### YOUR TASK
Read the data and repeat it in full, exactly.

### INPUT DATA
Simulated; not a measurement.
{"series": "Thermal ALD on IrAl(110) with Al(N(CH3)2)3 and then H2", "what_changes": "the metal's precursor", "about": "These values are gathered from the members' own records, and the series may have further members that aren't given here. A pair of members is compared in the methods that have both. The methods disagree on it if two put it in opposite orders, each by more than any stated margin, and it's otherwise too close to tell if one is within that margin. Signs are counted likewise. A percentage is null where the mean size is within the margin. Agreement between methods doesn't show that they're right.", "quantities": [{"quantity": "the lowest temperature at which the film grows, limited or not, in K", "methods_and_checks": ["Our own mean-field simulations of thermal ALD on one face of the film, every 25 °C from 50 to 650 °C, with rate constants from plane-wave DFT: rev-vdW-DF2's structures and vibrations, and each functional's single points. Doses are 10 Pa of the precursor for 2 s and 100 Pa of each co-reactant for 10 s. optB88-vdW is close kin to rev-vdW-DF2, and RPBE has no dispersion, which can give a molecule a false barrier to landing. The model has only the film's own surface and buries free carbon only where a quantity says so, so it can miss the decomposition that ends a real window. It assumes that by-products never return, so that an uphill cycle can run, that a dose of Si or B limits itself, and that just one layer of a compound film can react in a cycle, and mixes freely. It also assumes that H and a co-reactant's own species don't crowd the precursor's, though in DFT's layers they do. Many windows rest on that, so a note gives rev-vdW-DF2's value with shared crowding where it differs. Each cycle has its own list of steps, whose choice can change a carbon-bearing precursor's growth hundreds of times, and decide whether there is any. A full layer can jam, since a step's 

["O", 0.4431, 0.9295, 0.6509], ["Al", 0.8471, 0.6981, 0.7188], ["Al", 0.1689, 0.327, 0.8948], ["O", 0.083, 0.9628, 0.8106], ["Al", 0.7093, 0.8323, 0.7911], ["Al", 0.1353, 0.9499, 0.7243], ["O", 0.0886, 0.7197, 0.9094], ["O", 0.3659, 0.0198, 0.7986], ["O", 0.8957, 0.7282, 0.9585], ["Pr", 0.0395, 0.1699, 0.8092], ["O", 0.7999, 0.0126, 0.7839], ["O", 0.2093, 0.0479, 0.6924], ["O", 0.1962, 0.8666, 0.9609], ["Al", 0.4093, 0.8967, 0.7255], ["Al", 0.4513, 0.4391, 0.729], ["O", 0.5824, 0.0971, 0.7481], ["O", 0.8262, 0.374, 0.8563], ["Al", 0.5086, 0.3437, 0.9466], ["Al", 0.4353, 0.7511, 0.8367], ["Al", 0.9325, 0.315, 0.8748], ["O", 0.8233, 0.1874, 0.9625], ["O", 0.162, 0.8653, 0.6518], ["Al", 0.4595, 0.7993, 0.6733], ["O", 0.0368, 0.957, 0.7525], ["Al", 0.1043, 0.6703, 0.8237], ["Al", 0.0096, 0.8596, 0.6675], ["O", 0.8255, 0.1286, 0.8696], ["O", 0.6803, 0.8075, 0.9598], ["Al", 0.6716, 0.6704, 0.6749], ["O", 0.5195, 0.5897, 0.7054], ["O", 0.5003, 0.2968, 0.6991], ["O", 0.7134, 0.3429, 0.6533], ["O", 0.5312, 0.327, 0.9095], ["Al", 0.8401, 0.4007, 0.8158], ["O", 0.9901, 0.0031, 0.6543], ["O", 0.6067, 0.7802, 0.6557], ["O", 0.7677, 0.7964, 0.7055], ["Al", 0.7544, 0.669, 0.8902], ["Al", 0.345, 0.0198, 0.9448], ["Al", 0.9128, 0.0215, 0.8883], ["O", 0.8435, 0.7298, 0.6521], ["Al", 0.6802, 0.199, 0.9484], ["Al", 0.4575, 0.4901, 0.8761], ["O", 0.1852, 0.2777, 0.6568], ["Al", 0.6976, 0.0724, 0.8975], ["O", 0.5761, 0.4281, 0.7508], ["O", 0.2889, 0.2324, 0.8044], ["Pr", 0.821, 0.1503, 0.7438], ["Al", 0.5739, 0.194, 0.7174], ["Al", 0.372, 0.4102, 0.7938], ["O", 0.9697, 0.0223, 0.9604], ["Pr", 0.5905, 0.0489, 0.806], ["Al", 0.6334, 0.4143, 0.6757], ["O", 0.2676, 0.9313, 0.7395], ["O", 0.2971, 0.6325, 0.9598], ["O", 0.3891, 0.5905, 0.8566], ["O", 0.5254, 0.9364, 0.8996], ["O", 0.454, 0.0399, 0.6992], ["O", 0.0164, 0.5014, 0.8071], ["Al", 0.9983, 0.6307, 0.8789], ["O", 0.5811, 0.6169, 0.9001], ["Al", 0.6868, 0.5627, 0.7739]]}, "structure_after_r2scan": {"lattice_angstrom": [[9.567, 5.524, 0.0], [-9.567, 5.524, 0.0], [0.0, 0.0, 45.637]], "sites_fractional": [["Ga", 0.0037, 0.4979, 0.6184], ["Ga", 0.1666, 0.8321, 0.6123], ["Ga", 0.9967, 0.9961, 0.6133], ["Ga", 0.1733, 0.3244, 0.6173], ["Ga", 0.3311, 0.6572, 0.6159], ["Ga", 0.3355, 0.1601, 0.6125], ["Ga", 0.507, 0.496, 0.6145], ["Ga", 0.6579, 0.8221, 0.6166], ["Ga", 0.4942, 0.9869, 0.6133], ["Ga", 0.6695, 0.3298, 0.6135], ["Ga", 0.8329, 0.669, 0.6143], ["Ga", 0.8347, 0.1645, 0.6145], ["N", 0.1656, 0.6614, 0.602], ["N", 0.3342, 0.995, 0.5985], ["N", 0.1669, 0.1602, 0.6], ["N", 0.3356, 0.4918, 0.6023], ["N", 0.4961, 0.8221, 0.5999], ["N", 0.5032, 0.329, 0.5999], ["N", 0.6663, 0.6644, 0.5997], ["N", 0.8265, 0.9937, 0.6017], ["N", 0.6653, 0.1593, 0.6014], ["N", 0.839, 0.501, 0.6021], ["N", 0.9997, 0.8323, 0.5992], ["N", 0.0066, 0.333, 0.6025], ["Ga", 0.1663, 0.6652, 0.5585], ["Ga", 0.3336, 0.9996, 0.5568], ["Ga", 0.1666, 0.1664, 0.5577], ["Ga", 0.3336, 0.4986, 0.5588], ["Ga", 0.4997, 0.8314, 0.5578], ["Ga", 0.5006, 0.3334, 0.5575], ["Ga", 0.6666, 0.667, 0.5577], ["Ga", 0.8314, 0.9984, 0.5584], ["Ga", 0.6662, 0.1653, 0.558], ["Ga", 0.8353, 0.5012, 0.5586], ["Ga", 0.9997, 0.8334,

### SOLUTION TO THIS EXERCISE
Simulated; not a measurement.
{"series": "Thermal ALD on IrAl(110) with Al(N(CH3)2)3 and then H2", "what_changes": "the metal's precursor", "about": "These values are gathered from the members' own records, and the series may have further members that aren't given here. A pair of members is compared in the methods that have both. The methods disagree on it if two put it in opposite orders, each by more than any stated margin, and it's otherwise too close to tell if one is within that margin. Signs are counted likewise. A percentage is null where the mean size is within the margin. Agreement between methods doesn't show that they're right.", "quantities": [{"quantity": "the lowest temperature at which the film grows, limited or not, in K", "methods_and_checks": ["Our own mean-field simulations of thermal ALD on one face of the film, every 25 °C from 50 to 650 °C, with rate constants from plane-wave DFT: rev-vdW-DF2's structures and vibrations, and each functional's single points. Doses are 10 Pa of the precursor for 2 s and 100 Pa of each co-reactant for 10 s. optB88-vdW is close kin to rev-vdW-DF2, and RPBE has no dispersion, which can give a molecule a false barrier to landing. The model has only the film's own surface and buries free carbon only where a quantity says so, so it can miss the decomposition that ends a real window. It assumes that by-products never return, so that an uphill cycle can run, that a dose of Si or B limits itself, and that just one layer of a compound film can react in a cycle, and mixes freely. It also assumes that H and a co-reactant's own species don't crowd the precursor's, though in DFT's layers they do. Many windows rest on that, so a note gives rev-vdW-DF2's value with shared crowding where it differs. Each cycle has its own list of steps, whose choice can change a carbon-bearing precursor's growth hundreds of times, and decide whether there is any. A full layer can jam, since a step's 

["O", 0.4431, 0.9295, 0.6509], ["Al", 0.8471, 0.6981, 0.7188], ["Al", 0.1689, 0.327, 0.8948], ["O", 0.083, 0.9628, 0.8106], ["Al", 0.7093, 0.8323, 0.7911], ["Al", 0.1353, 0.9499, 0.7243], ["O", 0.0886, 0.7197, 0.9094], ["O", 0.3659, 0.0198, 0.7986], ["O", 0.8957, 0.7282, 0.9585], ["Pr", 0.0395, 0.1699, 0.8092], ["O", 0.7999, 0.0126, 0.7839], ["O", 0.2093, 0.0479, 0.6924], ["O", 0.1962, 0.8666, 0.9609], ["Al", 0.4093, 0.8967, 0.7255], ["Al", 0.4513, 0.4391, 0.729], ["O", 0.5824, 0.0971, 0.7481], ["O", 0.8262, 0.374, 0.8563], ["Al", 0.5086, 0.3437, 0.9466], ["Al", 0.4353, 0.7511, 0.8367], ["Al", 0.9325, 0.315, 0.8748], ["O", 0.8233, 0.1874, 0.9625], ["O", 0.162, 0.8653, 0.6518], ["Al", 0.4595, 0.7993, 0.6733], ["O", 0.0368, 0.957, 0.7525], ["Al", 0.1043, 0.6703, 0.8237], ["Al", 0.0096, 0.8596, 0.6675], ["O", 0.8255, 0.1286, 0.8696], ["O", 0.6803, 0.8075, 0.9598], ["Al", 0.6716, 0.6704, 0.6749], ["O", 0.5195, 0.5897, 0.7054], ["O", 0.5003, 0.2968, 0.6991], ["O", 0.7134, 0.3429, 0.6533], ["O", 0.5312, 0.327, 0.9095], ["Al", 0.8401, 0.4007, 0.8158], ["O", 0.9901, 0.0031, 0.6543], ["O", 0.6067, 0.7802, 0.6557], ["O", 0.7677, 0.7964, 0.7055], ["Al", 0.7544, 0.669, 0.8902], ["Al", 0.345, 0.0198, 0.9448], ["Al", 0.9128, 0.0215, 0.8883], ["O", 0.8435, 0.7298, 0.6521], ["Al", 0.6802, 0.199, 0.9484], ["Al", 0.4575, 0.4901, 0.8761], ["O", 0.1852, 0.2777, 0.6568], ["Al", 0.6976, 0.0724, 0.8975], ["O", 0.5761, 0.4281, 0.7508], ["O", 0.2889, 0.2324, 0.8044], ["Pr", 0.821, 0.1503, 0.7438], ["Al", 0.5739, 0.194, 0.7174], ["Al", 0.372, 0.4102, 0.7938], ["O", 0.9697, 0.0223, 0.9604], ["Pr", 0.5905, 0.0489, 0.806], ["Al", 0.6334, 0.4143, 0.6757], ["O", 0.2676, 0.9313, 0.7395], ["O", 0.2971, 0.6325, 0.9598], ["O", 0.3891, 0.5905, 0.8566], ["O", 0.5254, 0.9364, 0.8996], ["O", 0.454, 0.0399, 0.6992], ["O", 0.0164, 0.5014, 0.8071], ["Al", 0.9983, 0.6307, 0.8789], ["O", 0.5811, 0.6169, 0.9001], ["Al", 0.6868, 0.5627, 0.7739]]}, "structure_after_r2scan": {"lattice_angstrom": [[9.567, 5.524, 0.0], [-9.567, 5.524, 0.0], [0.0, 0.0, 45.637]], "sites_fractional": [["Ga", 0.0037, 0.4979, 0.6184], ["Ga", 0.1666, 0.8321, 0.6123], ["Ga", 0.9967, 0.9961, 0.6133], ["Ga", 0.1733, 0.3244, 0.6173], ["Ga", 0.3311, 0.6572, 0.6159], ["Ga", 0.3355, 0.1601, 0.6125], ["Ga", 0.507, 0.496, 0.6145], ["Ga", 0.6579, 0.8221, 0.6166], ["Ga", 0.4942, 0.9869, 0.6133], ["Ga", 0.6695, 0.3298, 0.6135], ["Ga", 0.8329, 0.669, 0.6143], ["Ga", 0.8347, 0.1645, 0.6145], ["N", 0.1656, 0.6614, 0.602], ["N", 0.3342, 0.995, 0.5985], ["N", 0.1669, 0.1602, 0.6], ["N", 0.3356, 0.4918, 0.6023], ["N", 0.4961, 0.8221, 0.5999], ["N", 0.5032, 0.329, 0.5999], ["N", 0.6663, 0.6644, 0.5997], ["N", 0.8265, 0.9937, 0.6017], ["N", 0.6653, 0.1593, 0.6014], ["N", 0.839, 0.501, 0.6021], ["N", 0.9997, 0.8323, 0.5992], ["N", 0.0066, 0.333, 0.6025], ["Ga", 0.1663, 0.6652, 0.5585], ["Ga", 0.3336, 0.9996, 0.5568], ["Ga", 0.1666, 0.1664, 0.5577], ["Ga", 0.3336, 0.4986, 0.5588], ["Ga", 0.4997, 0.8314, 0.5578], ["Ga", 0.5006, 0.3334, 0.5575], ["Ga", 0.6666, 0.667, 0.5577], ["Ga", 0.8314, 0.9984, 0.5584], ["Ga", 0.6662, 0.1653, 0.558], ["Ga", 0.8353, 0.5012, 0.5586], ["Ga", 0.9997, 0.8334,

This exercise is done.